## YOUR ASSIGNMENT
Looking through the listing below, state how many lines have the word "runs" in them. Only the number should be given.

━━ RECORDS FOR THE TASK

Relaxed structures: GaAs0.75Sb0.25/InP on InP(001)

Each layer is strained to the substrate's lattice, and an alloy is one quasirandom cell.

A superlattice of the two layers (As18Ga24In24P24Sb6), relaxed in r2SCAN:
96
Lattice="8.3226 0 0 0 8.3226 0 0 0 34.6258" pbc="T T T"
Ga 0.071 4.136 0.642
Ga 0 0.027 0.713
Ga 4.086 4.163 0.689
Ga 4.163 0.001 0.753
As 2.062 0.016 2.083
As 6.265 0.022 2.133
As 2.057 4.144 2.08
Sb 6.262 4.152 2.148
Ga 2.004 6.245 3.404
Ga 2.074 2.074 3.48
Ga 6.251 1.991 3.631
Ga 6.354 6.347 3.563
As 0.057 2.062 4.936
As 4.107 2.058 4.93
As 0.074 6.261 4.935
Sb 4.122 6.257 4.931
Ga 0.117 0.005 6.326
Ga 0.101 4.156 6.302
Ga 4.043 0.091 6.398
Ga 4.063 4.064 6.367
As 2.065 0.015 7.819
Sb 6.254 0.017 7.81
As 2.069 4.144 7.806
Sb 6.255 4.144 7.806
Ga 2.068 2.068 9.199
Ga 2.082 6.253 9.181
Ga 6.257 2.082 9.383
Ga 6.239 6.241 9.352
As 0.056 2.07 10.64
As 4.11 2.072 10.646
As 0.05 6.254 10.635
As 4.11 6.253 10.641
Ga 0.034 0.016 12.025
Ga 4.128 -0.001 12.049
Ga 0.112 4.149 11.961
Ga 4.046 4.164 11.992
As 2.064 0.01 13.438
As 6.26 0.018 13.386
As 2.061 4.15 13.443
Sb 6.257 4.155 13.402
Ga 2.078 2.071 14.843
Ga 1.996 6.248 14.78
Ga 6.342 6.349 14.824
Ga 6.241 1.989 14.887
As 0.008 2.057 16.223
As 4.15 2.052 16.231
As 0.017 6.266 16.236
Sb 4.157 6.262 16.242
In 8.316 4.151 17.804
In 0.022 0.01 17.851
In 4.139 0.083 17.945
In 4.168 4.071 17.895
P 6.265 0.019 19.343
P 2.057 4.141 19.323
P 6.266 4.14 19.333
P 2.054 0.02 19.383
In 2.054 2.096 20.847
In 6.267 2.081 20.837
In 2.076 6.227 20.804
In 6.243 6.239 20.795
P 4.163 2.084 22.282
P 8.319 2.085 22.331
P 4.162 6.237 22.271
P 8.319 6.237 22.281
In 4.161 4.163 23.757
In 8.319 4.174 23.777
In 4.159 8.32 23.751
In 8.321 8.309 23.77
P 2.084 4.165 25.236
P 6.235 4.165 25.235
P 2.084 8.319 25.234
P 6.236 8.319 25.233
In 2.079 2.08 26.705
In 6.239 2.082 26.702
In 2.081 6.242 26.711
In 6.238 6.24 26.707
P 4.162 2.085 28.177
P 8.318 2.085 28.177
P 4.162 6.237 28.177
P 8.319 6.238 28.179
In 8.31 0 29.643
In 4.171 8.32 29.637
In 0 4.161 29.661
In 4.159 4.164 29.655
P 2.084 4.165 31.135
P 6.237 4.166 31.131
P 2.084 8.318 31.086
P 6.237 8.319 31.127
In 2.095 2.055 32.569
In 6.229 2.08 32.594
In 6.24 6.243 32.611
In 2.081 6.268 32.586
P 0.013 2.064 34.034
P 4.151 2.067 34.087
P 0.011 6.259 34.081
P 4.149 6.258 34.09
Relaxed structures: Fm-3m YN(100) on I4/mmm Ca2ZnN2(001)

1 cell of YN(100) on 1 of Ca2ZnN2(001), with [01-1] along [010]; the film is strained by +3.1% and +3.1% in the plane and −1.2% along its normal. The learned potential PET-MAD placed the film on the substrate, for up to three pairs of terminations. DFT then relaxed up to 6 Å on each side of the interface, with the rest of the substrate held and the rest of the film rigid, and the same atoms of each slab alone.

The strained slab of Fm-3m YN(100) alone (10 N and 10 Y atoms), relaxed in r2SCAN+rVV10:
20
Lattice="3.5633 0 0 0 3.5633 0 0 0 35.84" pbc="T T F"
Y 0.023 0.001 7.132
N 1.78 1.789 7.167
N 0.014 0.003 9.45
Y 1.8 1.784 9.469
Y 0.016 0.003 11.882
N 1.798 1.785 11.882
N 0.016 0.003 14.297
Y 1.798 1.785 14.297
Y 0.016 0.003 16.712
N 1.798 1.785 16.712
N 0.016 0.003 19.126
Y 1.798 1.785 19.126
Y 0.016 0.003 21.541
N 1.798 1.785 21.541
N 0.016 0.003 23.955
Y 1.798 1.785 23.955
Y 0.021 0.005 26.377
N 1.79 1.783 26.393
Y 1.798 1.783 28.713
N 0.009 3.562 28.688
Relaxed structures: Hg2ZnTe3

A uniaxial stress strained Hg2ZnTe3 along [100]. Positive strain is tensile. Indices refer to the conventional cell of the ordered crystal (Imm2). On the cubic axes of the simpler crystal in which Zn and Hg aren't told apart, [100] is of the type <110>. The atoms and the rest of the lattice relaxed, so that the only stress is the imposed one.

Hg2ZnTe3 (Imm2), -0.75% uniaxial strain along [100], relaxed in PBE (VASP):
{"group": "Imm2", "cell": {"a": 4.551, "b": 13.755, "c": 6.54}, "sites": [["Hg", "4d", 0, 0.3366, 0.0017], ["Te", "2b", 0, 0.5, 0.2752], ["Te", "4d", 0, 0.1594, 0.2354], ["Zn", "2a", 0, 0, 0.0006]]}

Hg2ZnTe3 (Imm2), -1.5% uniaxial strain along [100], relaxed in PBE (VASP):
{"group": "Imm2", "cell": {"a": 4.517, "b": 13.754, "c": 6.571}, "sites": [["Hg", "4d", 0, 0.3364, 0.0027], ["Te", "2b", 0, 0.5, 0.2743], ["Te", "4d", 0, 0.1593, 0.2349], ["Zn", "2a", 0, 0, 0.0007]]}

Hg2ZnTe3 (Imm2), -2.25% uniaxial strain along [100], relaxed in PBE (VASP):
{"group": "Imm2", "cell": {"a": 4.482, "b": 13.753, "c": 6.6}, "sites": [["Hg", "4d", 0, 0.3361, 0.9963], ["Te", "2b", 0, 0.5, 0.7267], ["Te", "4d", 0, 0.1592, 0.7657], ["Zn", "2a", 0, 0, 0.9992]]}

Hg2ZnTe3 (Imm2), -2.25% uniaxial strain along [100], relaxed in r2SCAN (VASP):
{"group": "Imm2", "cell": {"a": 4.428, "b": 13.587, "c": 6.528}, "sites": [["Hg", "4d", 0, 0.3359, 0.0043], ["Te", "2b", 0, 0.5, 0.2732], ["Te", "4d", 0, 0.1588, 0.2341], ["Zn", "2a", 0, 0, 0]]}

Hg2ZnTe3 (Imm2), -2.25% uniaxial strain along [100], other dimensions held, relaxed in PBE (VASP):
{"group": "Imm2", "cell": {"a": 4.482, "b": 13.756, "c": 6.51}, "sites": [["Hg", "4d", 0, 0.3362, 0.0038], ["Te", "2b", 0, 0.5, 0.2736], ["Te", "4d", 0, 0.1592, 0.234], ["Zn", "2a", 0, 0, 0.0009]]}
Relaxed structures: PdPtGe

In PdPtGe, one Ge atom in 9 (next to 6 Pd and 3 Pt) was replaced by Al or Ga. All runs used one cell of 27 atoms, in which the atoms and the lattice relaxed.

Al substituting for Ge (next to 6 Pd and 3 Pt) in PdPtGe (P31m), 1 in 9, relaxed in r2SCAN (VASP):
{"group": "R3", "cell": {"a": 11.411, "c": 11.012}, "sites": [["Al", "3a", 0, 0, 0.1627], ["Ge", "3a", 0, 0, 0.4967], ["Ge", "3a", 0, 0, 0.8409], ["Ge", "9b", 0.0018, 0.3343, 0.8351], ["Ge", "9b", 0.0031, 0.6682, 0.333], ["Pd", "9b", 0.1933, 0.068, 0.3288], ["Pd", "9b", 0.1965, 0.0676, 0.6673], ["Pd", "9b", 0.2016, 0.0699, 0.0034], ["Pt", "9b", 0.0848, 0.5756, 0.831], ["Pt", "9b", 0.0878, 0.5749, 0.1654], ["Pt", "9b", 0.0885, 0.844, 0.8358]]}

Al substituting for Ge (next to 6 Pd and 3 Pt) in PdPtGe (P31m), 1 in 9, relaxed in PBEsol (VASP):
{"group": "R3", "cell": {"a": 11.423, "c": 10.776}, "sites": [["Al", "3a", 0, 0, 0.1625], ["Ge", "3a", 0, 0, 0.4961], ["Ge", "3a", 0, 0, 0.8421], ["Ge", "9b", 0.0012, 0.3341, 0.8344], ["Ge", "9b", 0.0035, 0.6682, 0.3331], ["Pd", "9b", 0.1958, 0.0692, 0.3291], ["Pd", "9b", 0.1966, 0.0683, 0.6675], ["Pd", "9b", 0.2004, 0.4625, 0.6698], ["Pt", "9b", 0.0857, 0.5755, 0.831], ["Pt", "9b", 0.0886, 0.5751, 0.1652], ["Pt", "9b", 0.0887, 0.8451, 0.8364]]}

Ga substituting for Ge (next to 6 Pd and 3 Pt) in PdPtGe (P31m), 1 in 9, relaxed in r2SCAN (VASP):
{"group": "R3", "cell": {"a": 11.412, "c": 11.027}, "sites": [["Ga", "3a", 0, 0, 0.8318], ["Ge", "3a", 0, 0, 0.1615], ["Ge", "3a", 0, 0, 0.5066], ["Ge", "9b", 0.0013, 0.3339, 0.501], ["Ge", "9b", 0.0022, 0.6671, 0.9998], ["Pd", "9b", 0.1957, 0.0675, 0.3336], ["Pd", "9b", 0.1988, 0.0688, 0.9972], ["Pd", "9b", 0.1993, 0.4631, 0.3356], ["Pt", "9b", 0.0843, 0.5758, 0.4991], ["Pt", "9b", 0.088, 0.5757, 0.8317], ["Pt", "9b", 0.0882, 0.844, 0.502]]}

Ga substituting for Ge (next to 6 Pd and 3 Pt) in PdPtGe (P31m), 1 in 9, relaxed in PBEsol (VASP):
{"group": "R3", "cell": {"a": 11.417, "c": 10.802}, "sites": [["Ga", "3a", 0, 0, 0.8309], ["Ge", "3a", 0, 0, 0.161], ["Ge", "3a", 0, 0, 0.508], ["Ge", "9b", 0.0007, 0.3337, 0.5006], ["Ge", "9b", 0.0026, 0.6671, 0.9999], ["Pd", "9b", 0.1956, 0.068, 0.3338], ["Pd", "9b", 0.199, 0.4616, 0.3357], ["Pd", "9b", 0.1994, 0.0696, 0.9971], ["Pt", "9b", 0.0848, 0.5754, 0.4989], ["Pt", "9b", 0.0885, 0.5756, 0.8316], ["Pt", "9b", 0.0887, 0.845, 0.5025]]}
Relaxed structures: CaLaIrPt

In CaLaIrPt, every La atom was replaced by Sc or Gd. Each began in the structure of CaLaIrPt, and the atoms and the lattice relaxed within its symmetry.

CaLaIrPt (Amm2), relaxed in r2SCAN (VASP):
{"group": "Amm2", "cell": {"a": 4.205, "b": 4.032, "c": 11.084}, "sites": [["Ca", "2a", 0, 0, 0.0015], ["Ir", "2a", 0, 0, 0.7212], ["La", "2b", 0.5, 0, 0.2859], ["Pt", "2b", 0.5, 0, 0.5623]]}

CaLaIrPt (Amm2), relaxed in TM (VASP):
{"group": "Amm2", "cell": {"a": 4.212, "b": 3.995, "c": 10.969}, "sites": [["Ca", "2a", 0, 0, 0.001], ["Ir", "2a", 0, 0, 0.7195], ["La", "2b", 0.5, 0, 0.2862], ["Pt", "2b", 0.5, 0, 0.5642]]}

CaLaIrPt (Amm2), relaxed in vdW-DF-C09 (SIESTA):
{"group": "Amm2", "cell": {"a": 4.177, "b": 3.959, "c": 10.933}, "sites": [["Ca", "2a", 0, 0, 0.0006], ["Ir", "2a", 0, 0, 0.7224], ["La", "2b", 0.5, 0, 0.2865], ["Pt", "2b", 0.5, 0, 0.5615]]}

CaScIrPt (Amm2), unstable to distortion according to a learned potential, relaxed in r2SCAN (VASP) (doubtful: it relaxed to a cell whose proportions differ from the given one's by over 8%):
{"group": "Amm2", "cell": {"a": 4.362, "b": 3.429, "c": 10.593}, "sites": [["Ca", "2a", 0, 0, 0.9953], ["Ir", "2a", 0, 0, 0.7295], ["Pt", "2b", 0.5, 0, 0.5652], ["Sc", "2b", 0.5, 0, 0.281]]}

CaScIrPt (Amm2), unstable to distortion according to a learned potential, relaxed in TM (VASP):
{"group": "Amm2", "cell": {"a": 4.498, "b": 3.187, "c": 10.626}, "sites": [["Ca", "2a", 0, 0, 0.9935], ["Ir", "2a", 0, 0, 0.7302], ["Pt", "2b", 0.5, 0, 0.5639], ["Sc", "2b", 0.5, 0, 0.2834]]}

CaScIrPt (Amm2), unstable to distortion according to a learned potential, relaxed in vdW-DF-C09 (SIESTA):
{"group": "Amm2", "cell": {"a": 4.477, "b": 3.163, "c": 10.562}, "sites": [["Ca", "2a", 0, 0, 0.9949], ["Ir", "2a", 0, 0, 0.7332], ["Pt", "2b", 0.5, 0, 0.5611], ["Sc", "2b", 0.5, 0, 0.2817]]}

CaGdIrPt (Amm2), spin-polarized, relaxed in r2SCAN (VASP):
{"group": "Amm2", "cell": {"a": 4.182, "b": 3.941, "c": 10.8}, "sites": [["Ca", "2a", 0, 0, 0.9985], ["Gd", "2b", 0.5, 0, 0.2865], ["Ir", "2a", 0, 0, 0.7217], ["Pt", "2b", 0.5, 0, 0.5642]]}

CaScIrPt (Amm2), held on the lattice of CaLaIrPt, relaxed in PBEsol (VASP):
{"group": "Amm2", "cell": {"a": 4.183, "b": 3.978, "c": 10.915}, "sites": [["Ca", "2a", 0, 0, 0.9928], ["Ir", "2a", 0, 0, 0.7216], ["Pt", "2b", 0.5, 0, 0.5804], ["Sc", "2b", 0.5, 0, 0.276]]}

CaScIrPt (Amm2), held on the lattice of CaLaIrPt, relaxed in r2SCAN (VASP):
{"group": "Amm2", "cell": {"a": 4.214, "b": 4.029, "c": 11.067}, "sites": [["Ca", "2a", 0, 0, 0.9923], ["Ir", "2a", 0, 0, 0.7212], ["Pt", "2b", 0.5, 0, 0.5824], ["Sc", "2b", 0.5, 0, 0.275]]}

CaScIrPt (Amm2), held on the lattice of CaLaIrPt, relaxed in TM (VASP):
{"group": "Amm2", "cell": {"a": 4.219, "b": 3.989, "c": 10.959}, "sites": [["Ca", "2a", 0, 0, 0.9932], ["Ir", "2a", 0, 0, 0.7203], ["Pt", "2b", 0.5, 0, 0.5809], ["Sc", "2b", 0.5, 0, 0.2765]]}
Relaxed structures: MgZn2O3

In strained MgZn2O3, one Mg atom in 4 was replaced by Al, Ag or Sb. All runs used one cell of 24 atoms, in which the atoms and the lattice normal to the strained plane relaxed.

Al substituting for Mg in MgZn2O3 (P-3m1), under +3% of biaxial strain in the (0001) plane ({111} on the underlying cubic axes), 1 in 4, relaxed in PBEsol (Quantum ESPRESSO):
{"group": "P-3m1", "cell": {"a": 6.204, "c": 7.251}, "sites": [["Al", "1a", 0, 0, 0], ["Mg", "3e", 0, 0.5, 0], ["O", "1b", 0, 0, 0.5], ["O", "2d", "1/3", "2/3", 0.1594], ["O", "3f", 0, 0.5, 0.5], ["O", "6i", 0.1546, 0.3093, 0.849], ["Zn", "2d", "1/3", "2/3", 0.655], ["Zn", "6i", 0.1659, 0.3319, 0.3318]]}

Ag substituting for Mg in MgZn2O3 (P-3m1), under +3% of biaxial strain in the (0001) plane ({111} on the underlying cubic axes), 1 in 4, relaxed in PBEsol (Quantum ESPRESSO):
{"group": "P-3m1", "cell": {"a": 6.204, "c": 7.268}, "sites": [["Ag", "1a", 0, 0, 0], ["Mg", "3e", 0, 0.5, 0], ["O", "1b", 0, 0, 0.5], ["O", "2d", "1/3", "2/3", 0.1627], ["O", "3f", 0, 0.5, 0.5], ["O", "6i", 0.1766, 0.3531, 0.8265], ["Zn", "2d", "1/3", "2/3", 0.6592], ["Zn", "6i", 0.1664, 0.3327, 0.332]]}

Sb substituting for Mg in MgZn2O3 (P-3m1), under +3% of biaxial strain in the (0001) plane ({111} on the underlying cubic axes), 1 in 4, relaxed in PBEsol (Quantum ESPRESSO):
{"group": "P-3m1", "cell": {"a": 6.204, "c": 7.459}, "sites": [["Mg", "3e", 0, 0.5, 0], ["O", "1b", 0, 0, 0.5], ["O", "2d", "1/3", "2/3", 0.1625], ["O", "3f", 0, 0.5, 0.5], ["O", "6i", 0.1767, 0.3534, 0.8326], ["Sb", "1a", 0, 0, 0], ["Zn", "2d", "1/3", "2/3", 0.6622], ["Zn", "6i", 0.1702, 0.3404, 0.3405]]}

━━━━

## TASK RESULT
2